If your organization uses contracts or written agreements in its business transactions, you’ve probably heard the term “waiver of subrogation”. If you are tasked with managing certificates of insurance for your organization, you know the term all too well. But what do you really “know”? That you need to make sure your organization gets it in your favor? What does it mean? What are the implications if we ask for it and don’t get it? This blog takes a look at the concept of subrogation, what it means when there is a “waiver”, and how insurance policies address this issue.
The concept of subrogation
According to International Risk Management Institute (IRMI), subrogation means “The assignment to an insurer by terms of the policy or by law, after payment of a loss, of the rights of the insured to recover the amount of the loss from one legally liable for it.” When an insurance company pays a claim, they always investigate the possibility of recouping those monies. That possibility is referred to as “subrogation”. If there is another party either directly involved in the claim, or shares responsibility for the loss happening and the insurance company can prove it, they will initiate subrogation against that other party after they have paid it. The most common example of this is in personal auto insurance. If you are involved in an accident and your insurer pays a claim to cover your injury or damage to your vehicle, they then will look to see if there is another driver determined to be at fault for the accident. If there is, the insurer will look to that driver’s insurance company to “reimburse them” through the process of subrogation. Typically this process occurs between insurance companies and individuals are not involved.
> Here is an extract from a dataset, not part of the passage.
ML-DFT (r2SCAN) gives orthorhombic Sc$_4$CoCu$_2$Ni$_3$B$_4$ (No. 38) a shear elastic modulus of 95 GPa. ML-DFT (r2SCAN) predicts that the point defect V$_{Pt}^{×}$ in rhombohedral Mg$_2$Pt$_3$Ga (No. 166) (platinum-rich environment) has a formation enthalpy of 2.11 eV.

Most insurance policies have a subrogation clause written right into the policy language. It is a standard feature. When dealing with commercial insurance, the same concept applies. If a claim is paid out and other “responsible” parties exist that are also liable for the loss, an insurance company has the right to pursue subrogation to recover any funds paid out.
So what’s a “waiver”?
Now that we’ve covered the concept of Subrogation, let’s consider a Waiver of Subrogation.
If the option to subrogate is commonly written into most insurance policies and is a “right” that the insurance companies like to retain, how would we go about getting them to “give up” that right, or refrain from pursuing subrogation against specific parties? You would ask the insurance company to add a “Waiver of Subrogation” endorsement to your policy in favor of those specific parties. Waivers of subrogation can be obtained for any type of coverage or insurance policy – for General Liability, for Automobile Liability, for Workers’ Compensation, etc. For property coverage, the “waiver” is actually written into the policy form as insurance carriers anticipate that the scenario of being required to waive subrogation happens more frequently with regards to property.
Most contracts contain a clause requiring a “waiver of subrogation” in favor of one party to be added to the other party’s insurance. Just as contracts typically require one party to be an “Additional Insured” on the other’s policy, they might also request a “waiver of subrogation” to agree in advance of any loss that their insurance company will give up their right to pursue it because you have already agreed to do so in writing (as part of the contract/agreement/lease, etc that was signed). Think back to the definition of subrogation at the beginning of this blog: “The assignment to an insurer by terms of the policy or by law, after payment of a loss, of the rights of the insured to recover…” Waiver endorsements typically state that since you’ve given up your right by agreeing to it in writing, the insurer does also.
Having a good understanding of some of the insurance terms that are used in your organization’s business agreements makes a world of difference. You can now officially add “Waiver of Subrogation” to that list of terms.